Fair Value Measurement

In May 2011, the FASB issued "Fair Value Measurement: Amendments to Achieve Common Fair Value Measurement and Disclosure Requirements" that established a framework for how to measure fair value and the disclosures required about fair value measurements.  The updated guidance is largely consistent with fair value measurement principles that existed prior to the update and became effective on January 1, 2012.  The effect of adopting this update did not have a material impact on the Company's financial position or results of operations.

Comprehensive Income

In June 2011, the FASB issued "Comprehensive Income - Presentation of Comprehensive Income."  This statement gives companies two options for presenting other comprehensive income ("OCI"), which currently is included as part of the statement of shareholders' equity.  An OCI statement can be included within the income statement, which together will make a statement of total comprehensive income. Alternatively, companies can have an OCI statement separate from an income statement, but the two statements will have to appear consecutively within a financial report.  This statement is effective for fiscal quarters and years beginning after December 15, 2011.  The effect of adopting this statement did not have an impact on the Company's financial position or results of operations.

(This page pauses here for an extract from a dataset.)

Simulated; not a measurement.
{"formula": "Ba3InSe4Br", "space_group": "I4/mcm", "property": "point defect", "of": {"defect": "Ba vacancy", "site": ["Ba", "8h", 0.1506, 0.6506, 0]}, "method": {"name": "r²SCAN+rVV10 supercell at one k-point, searched from several starting structures in PBEsol, corrected for its size, and set against HSE06's band edges", "program": "VASP 6.6.1, with our DFT code for the band edges and the permittivity, and pydefect 0.10.1 for the correction", "known_error": "This sort of defect wasn't checked systematically, but donors' levels deeper than 0.1 eV were 0.4 eV from measured ones on average, and anion vacancies' 0.6 eV, and localised holes were up to 0.8 eV too deep; formation energies were 0.5 eV off for Schottky and Frenkel pairs, nearly all in halides, and a like calculation of neutral oxygen vacancies was 0.8 eV off."}, "notes": ["Charges from +2 to −2 were calculated, in a supercell of 54 atoms whose images lie 9.7 Å apart. There, at one mean-value k-point, away from Γ, VASP relaxed 35 defect structures with PBEsol, and then, with r²SCAN+rVV10, the best at each charge that the defect held. A relaxation stops, often at its first step in the second functional, once it is predicted to gain under 4 meV more in the first or 8 meV in the second, and that gain is counted. One that runs out of steps may have up to 50 meV left. The size correction (after Kumagai and Oba) uses a static permittivity of 16 to 20 by axis. Of two sites it is on the one that is lowest at a charge of −2, by 0.64 eV in PBEsol. Its other charges were started only there, and on another site its levels may differ.", "The remaining notes are on the crystal's structure and ground state.", "The gap in r²SCAN+rVV10 is typically 20 to 30% too narrow, by our tests."], "caution": "Some of these results are doubtful; see the notes after them.", "structure": {"cell": {"a": 8.663, "c": 14.992}, "sites": [["Ba", "4a", 0, 0, 0.25], ["Ba", "8h", 0.1506, 0.6506, 0], ["In", "4b", 0, 0.5, 0.25], ["Se", "16l", 0.1614, 0.6614, 0.3578], ["Br", "4c", 0, 0, 0]], "relaxed_in": "r²SCAN+rVV10", "starting_structure": "a calculated one from the Open Quantum Materials Database"}, "values": {"host_band_gap_eV": 3.15, "stable_charges": [2, 0, -1, -2], "further_charges_may_be_stable": true, "transition_levels": [{"charges": "+2/0", "above_valence_band_eV": 0.64, "below_conduction_band_eV": 2.51}, {"charges": "0/-1", "above_valence_band_eV": 0.72, "below_conduction_band_eV": 2.43}, {"charges": "-1/-2", "above_valence_band_eV": 0.9, "below_conduction_band_eV": 2.25, "kind": "hole localised at the defect"}], "formation_energy_with_fermi_level_at_valence_band_top_eV": {"+2": 0.07, "0": 1.36, "-1": 2.08, "-2": 2.98}, "formation_energy_with_fermi_level_in_mid_gap_eV": -0.17, "growth_for_these_energies": {"favours_the_defect": "most", "chemical_potentials_from_elements_at_0_K_eV": {"Ba": -4.68}, "in_equilibrium_with": ["solid BaBr₂ from the Materials Project", "solid Ba₂In₂Se₅ from the Materials Project", "solid BaSe₃ from the Materials Project"]}, "opposite_growth": {"chemical_potentials_from_elements_at_0_K_eV": {"Ba": -3.41}, "in_equilibrium_with": ["elemental In", "solid BaBr₂ from the Materials Project", "solid BaSe from the Materials Project"], "adds_to_formation_energy_eV": 1.28}, "unpaired_electrons": {"+2": 0, "0": 0, "-1": 1, "-2": 0}, "capture_of_a_carrier": {"charge_before": -1, "captures": "electron", "zero_phonon_line_eV": 2.25, "relaxation_energy_eV": 0.91, "mean_phonon_energy_meV": 17, "huang_rhys_factor": 55.2, "classical_barrier_to_nonradiative_capture_eV": 0.49, "emission_peak_if_radiative_eV": 1.33, "emission_width_at_300_K_eV": 0.52}}, "ground_state": {"method": "r²SCAN+rVV10", "program": "our DFT code", "energy_above_hull_meV_per_atom": 0, "magnetic_order": "none"}, "notes_on_the_results": {"notes": ["Aligned by the mean electrostatic potential, HSE06's valence-band top lies 0.31 eV below r²SCAN+rVV10's, and its conduction-band bottom 0.20 eV above r²SCAN+rVV10's, whose gap is 2.64 eV with the supercell's settings. Unless it is said below, a deep level stays put while those edges move, so its depth changes by that edge's shift.", "The level (+2/0) takes more than one electron at once, and there the charge +1 lies at most 0.64 eV higher (which is what a free hole adds to the charge of 0), so the size of any negative U isn't known. At the level (−1/−2) the hole is localised on a pair of Se that were 3.78 Å apart. Its energy is taken from the orbital that it empties, in the distorted cell with that orbital filled, since r²SCAN would spread it out, and moves with the valence-band top from r²SCAN to HSE06.", "At a charge of −2, its 6 nearest Se (at first 3.14 to 3.44 Å away) move by up to 0.2 Å outwards and 0.2 Å inwards, its 2 nearest Br (at first 3.30 Å away) move by under 0.05 Å on average, and its nearest Ba (at first 3.69 Å away) moves about 0.4 Å inwards. At a charge of 0, its 6 nearest Se (at first 3.14 to 3.44 Å away) move by up to 0.6 Å outwards and 0.2 Å inwards, its 2 nearest Br (at first 3.30 Å away) move by under 0.05 Å on average, and its nearest Ba (at first 3.69 Å away) moves about 0.25 Å inwards, and two Se have formed a bond of 2.38 Å. At a charge of +2, one Se atom nearby moves 2.7 Å, into the empty site, and then has 2 Se at 2.43 Å. At a charge of −1 the defect has the localised hole. It is shared by two Se, which close from 3.78 to 3.09 Å and hold 47% and 34% of its orbital.", "At a charge of −1 the defect can capture an electron from the conduction-band bottom, which frees 2.25 eV. The atoms then move, by 6.3 amu^½ Å in mass-weighted distance, and give 0.91 eV to phonons, so the emission peaks at 1.33 eV. Of that relaxation, 0.18 eV is the correction for the cell's size, mostly for the ions' polarisation beyond it. The motion and its forces are only those within the cell. By the forces that set off that motion, the phonons' mean energy is 17 meV, and so the Huang–Rhys factor is 55. That makes the band 0.29 eV wide at half its height in the cold, and 0.52 eV at 300 K. The two states' parabolas cross 0.49 eV up, which is the classical barrier to capture without light. Any error in HSE06's gap passes into these energies. Stiff modes rule the phonons' mean energy, so the Huang–Rhys factor is a lower bound. In our tests in GaN, this method's emission peaks were 0.15 to 0.9 eV too low.", "At a charge of +2 at least one starting structure didn't settle, or rearranged the whole cell, and is left out. At a charge of 0 or above, the vacancy's holes can bond the anions around it in many ways. So further starting structures brought those anions together, or moved one towards the empty site. The most promising new structures, if any, were also relaxed in r²SCAN+rVV10, and count where it finds them clearly lower. A still lower one isn't ruled out.", "By this method a hole also traps itself in the perfect crystal, by 0.37 eV, so no more than the rest of its depth binds it to the defect.", "Br₂ is taken as no richer than at 1000 K and 1 bar, and all else is at 0 K. With the Fermi level less than 1.66 eV below the conduction-band bottom its energy is below zero, so it would form until it had pushed the Fermi level back.", "The charge −1 is stable by only 0.09 eV, which is within this method's error, so it may not be stable at all. Only the nearest neighbours are listed, so longer bonds may be left out. HSE06 often makes so wide a gap too narrow, by a few tenths of an eV or, in the widest, by over 2 eV, so levels may lie further from one edge or both than is given, and one just inside the true gap may be missed. The edges' error also passes into the formation energies of charged states, and of those with a shallow or localised carrier."]}, "run_times": {"this_property": ["Our DFT code, r²SCAN single point, 2 runs (18 atoms): 13 s (16 k-points) and 21 s (75 k-points) on 4 vCPUs (AMD EPYC).", "Our DFT code, r²SCAN single point with band energies (18 atoms, 16 k-points, bands at 37 k-points): 15 s on 16 vCPUs (AMD EPYC).", "Our DFT code, r²SCAN single point with band energies, 2 runs (18 atoms, 16 k-points): 19 s (bands at 6 k-points) and 26 s (bands at 13 k-points) on 4 vCPUs (AMD EPYC).", "Our DFT code, HSE06 single point with band energies (18 atoms, 16 k-points, bands at 2 k-points): 2.0 min on 16 vCPUs (Intel Xeon).", "Our DFT code, r²SCAN single point with band energies (18 atoms, 32 k-points, bands at 4 k-points): 9 s on 4 vCPUs (AMD EPYC).", "Our DFT code, r²SCAN DFPT Γ-point phonons, permittivity and Born charges with their ground state (18 atoms, 32 k-points, further k-points of its own for the field's response): 92 s on 16 vCPUs (Intel Xeon).", "pydefect, finite-size charge corrections, 39 runs: 2 to 5 s each on 4 vCPUs (AMD EPYC), summing to 1.8 min.", "Its runs, timed or not, include those on the perfect crystal, and any on an element, but not those behind its hull of competing phases."]}}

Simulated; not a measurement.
{"formula": "K3Cd2SbO6", "space_group": "C2/m", "property": "point defect", "of": {"defect": "O vacancy", "site": ["O", "4i", 0.2735, 0, 0.6895]}, "method": {"name": "r²SCAN supercell at one k-point, searched from several starting structures in PBEsol, corrected for its size, and set against HSE06's band edges", "program": "VASP 6.6.1, with our DFT code for the band edges and the permittivity, and pydefect 0.10.1 for the correction", "known_error": "Seven anion vacancies' levels were 0.6 eV from measured ones on average; formation energies were 0.5 eV off for Schottky and Frenkel pairs, nearly all in halides, and a like calculation of neutral oxygen vacancies was 0.8 eV off."}, "notes": ["The remaining notes are on the crystal's structure and ground state.", "The gap of an oxide of Zn, Cd, In or tetravalent Sn in r²SCAN is often half the real one."], "caution": "Some of these results are doubtful; see the notes after them.", "values": {"host_band_gap_eV": 3.33, "stable_charges": [2, 1, 0], "further_charges_may_be_stable": true, "transition_levels": [{"charges": "+2/+1", "above_valence_band_eV": 1.91, "below_conduction_band_eV": 1.42}, {"charges": "+1/0", "above_valence_band_eV": 2.22, "below_conduction_band_eV": 1.11}], "formation_energy_with_fermi_level_at_valence_band_top_eV": {"+2": -2.56, "+1": -0.65, "0": 1.57}, "formation_energy_with_fermi_level_in_mid_gap_eV": 0.77, "growth_for_these_energies": {"favours_the_defect": "most", "chemical_potentials_from_elements_at_0_K_eV": {"O": -2.56}, "in_equilibrium_with": ["solid KCd₁₃ from the Materials Project", "solid K₃SbO₃ from the Materials Project", "solid K₄Sb₂O₅ from the Materials Project"]}, "opposite_growth": {"chemical_potentials_from_elements_at_0_K_eV": {"O": -1.1}, "in_equilibrium_with": ["O₂ gas at 1000 K and 1 bar"], "adds_to_formation_energy_eV": 1.46}, "unpaired_electrons": {"+2": 0, "+1": 1, "0": 0}, "capture_of_a_carrier": {"charge_before": 1, "captures": "hole", "zero_phonon_line_eV": 1.91, "relaxation_energy_eV": 1.07, "mean_phonon_energy_meV": 44, "huang_rhys_factor": 24.3, "classical_barrier_to_nonradiative_capture_eV": 0.16, "emission_peak_if_radiative_eV": 0.84, "emission_width_at_300_K_eV": 0.61}}, "structure": {"cell": {"a": 5.797, "b": 10.029, "c": 6.353, "beta": 107.64}, "sites": [["K", "2a", 0, 0, 0], ["K", "4g", 0, 0.324, 0], ["Cd", "4h", 0, 0.1659, 0.5], ["Sb", "2d", 0, 0.5, 0.5], ["O", "4i", 0.2735, 0, 0.6895], ["O", "8j", 0.2084, 0.3542, 0.6859]], "relaxed_in": "r²SCAN", "starting_structure": "a calculated one from the Alexandria database"}, "ground_state": {"method": "r²SCAN", "program": "our DFT code", "energy_above_hull_meV_per_atom": 0, "magnetic_order": "none"}, "notes_on_the_results": {"notes": ["Charges from +2 to 0 were calculated, in a supercell of 60 atoms whose images lie 9.8 Å apart. There, at one mean-value k-point, away from Γ, VASP relaxed eight defect structures with PBEsol, and then, with r²SCAN, the best at each charge that the defect held. A relaxation stops, often at its first step in the second functional, once it is predicted to gain under 4 meV more in the first or 8 meV in the second, and that gain is counted. One that runs out of steps may have up to 50 meV left. The size correction (after Kumagai and Oba) uses a static permittivity of 7.8 to 11.8 by axis. Of two sites it is on the one that is lowest at a charge of +2, by 0.08 eV in PBEsol. Its other charges were started only there, and on another site its levels may differ.", "Aligned by the mean electrostatic potential, HSE06's valence-band top lies 0.76 eV below r²SCAN's, and its conduction-band bottom 0.24 eV above r²SCAN's, whose gap is 2.32 eV with the supercell's settings. These values leave out spin–orbit coupling, which hardly changes the ground state's gap. Unless it is said below, a deep level stays put while those edges move, so its depth changes by that edge's shift.", "At a charge of +2, its nearest Sb (at first 2.03 Å away) moves about 0.25 Å outwards, and its 2 nearest Cd (at first 2.36 Å away) move about 0.15 Å outwards. At a charge of +1, with one unpaired electron and 72% of the atoms' spin on four O and one Sb, its nearest Sb (at first 2.03 Å away) moves about 0.05 Å outwards, and its 2 nearest Cd (at first 2.36 Å away) move about 0.1 Å outwards. At a charge of 0, its nearest Sb (at first 2.03 Å away) moves about 0.15 Å inwards, and its 2 nearest Cd (at first 2.36 Å away) move about 0.05 Å outwards.", "At a charge of +1 the defect can capture a hole from the valence-band top, which frees 1.91 eV. The atoms then move, by 2.9 amu^½ Å in mass-weighted distance, and give 1.07 eV to phonons, so the emission peaks at 0.84 eV. Of that relaxation, 0.35 eV is the correction for the cell's size, mostly for the ions' polarisation beyond it. The motion and its forces are only those within the cell. By the forces that set off that motion, the phonons' mean energy is 44 meV, and so the Huang–Rhys factor is 24. That makes the band 0.51 eV wide at half its height in the cold, and 0.61 eV at 300 K. The two states' parabolas cross 0.16 eV up, which is the classical barrier to capture without light. Any error in HSE06's gap passes into these energies. Stiff modes rule the phonons' mean energy, so the Huang–Rhys factor is a lower bound. The hole is taken from its band's edge, though by this method it first traps itself in this crystal, by 0.38 eV, which would lower the zero-phonon line by as much. In our tests in GaN, this method's emission peaks were 0.15 to 0.9 eV too low.", "No run was made at a negative charge, since the search stops where PBEsol shows no level of the defect's own for more electrons, so such a state isn't ruled out.", "O₂ is taken as no richer than at 1000 K and 1 bar, and all else is at 0 K. With the Fermi level less than 1.28 eV above the valence-band top its energy is below zero, so it would form until it had pushed the Fermi level back.", "HSE06 often makes so wide a gap too narrow, by a few tenths of an eV or, in the widest, by over 2 eV, so levels may lie further from one edge or both than is given, and one just inside the true gap may be missed. The edges' error also passes into the formation energies of charged states, and of those with a shallow or localised carrier."]}, "run_times": {"this_property": ["Our DFT code, r²SCAN single point (12 atoms, 60 k-points): 20 s on 4 vCPUs (Intel Xeon Platinum 8259CL).", "Our DFT code, HSE06 single point with band energies (12 atoms, 63 k-points, bands at 4 k-points): 2.4 min on 16 vCPUs (Intel Xeon).", "Our DFT code, r²SCAN single point with band energies (12 atoms, 5×5×5 k-mesh, bands at 4 k-points): 20 s on 4 vCPUs (Intel Xeon).", "Our DFT code, r²SCAN DFPT Γ-point phonons, permittivity and Born charges with their ground state (12 atoms, 100 k-points, further k-points of its own for the field's response): 39 s on 16 vCPUs (Intel Xeon).", "pydefect, finite-size charge corrections, 9 runs: 2 to 3 s each on 4 vCPUs (AMD EPYC), summing to 20 s.", "Its runs, timed or not, include those on the perfect crystal, and any on an element, but not those behind its hull of competing phases."]}}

Testing Goodwill for Impairment

In September 2011, the FASB issued "Intangibles-Goodwill and Other:  Testing Goodwill for Impairment" to simplify the goodwill impairment test.  The change allows companies to first decide whether they need to do the two-step test by allowing companies to first assess qualitative factors to determine whether it is more likely than not that the fair value of a reporting unit is less than its carrying amount.  A business no longer has to calculate the fair value of a reporting unit unless it believes it is very likely that the unit's fair value is less than the value carried on the balance sheet.  This amendment also includes examples of how the amended test should be carried out.  This amendment is effective for annual and interim tests performed for fiscal years beginning after December 15, 2011.  The effect of adopting this statement does not have an impact on the Company's financial position or results of operations.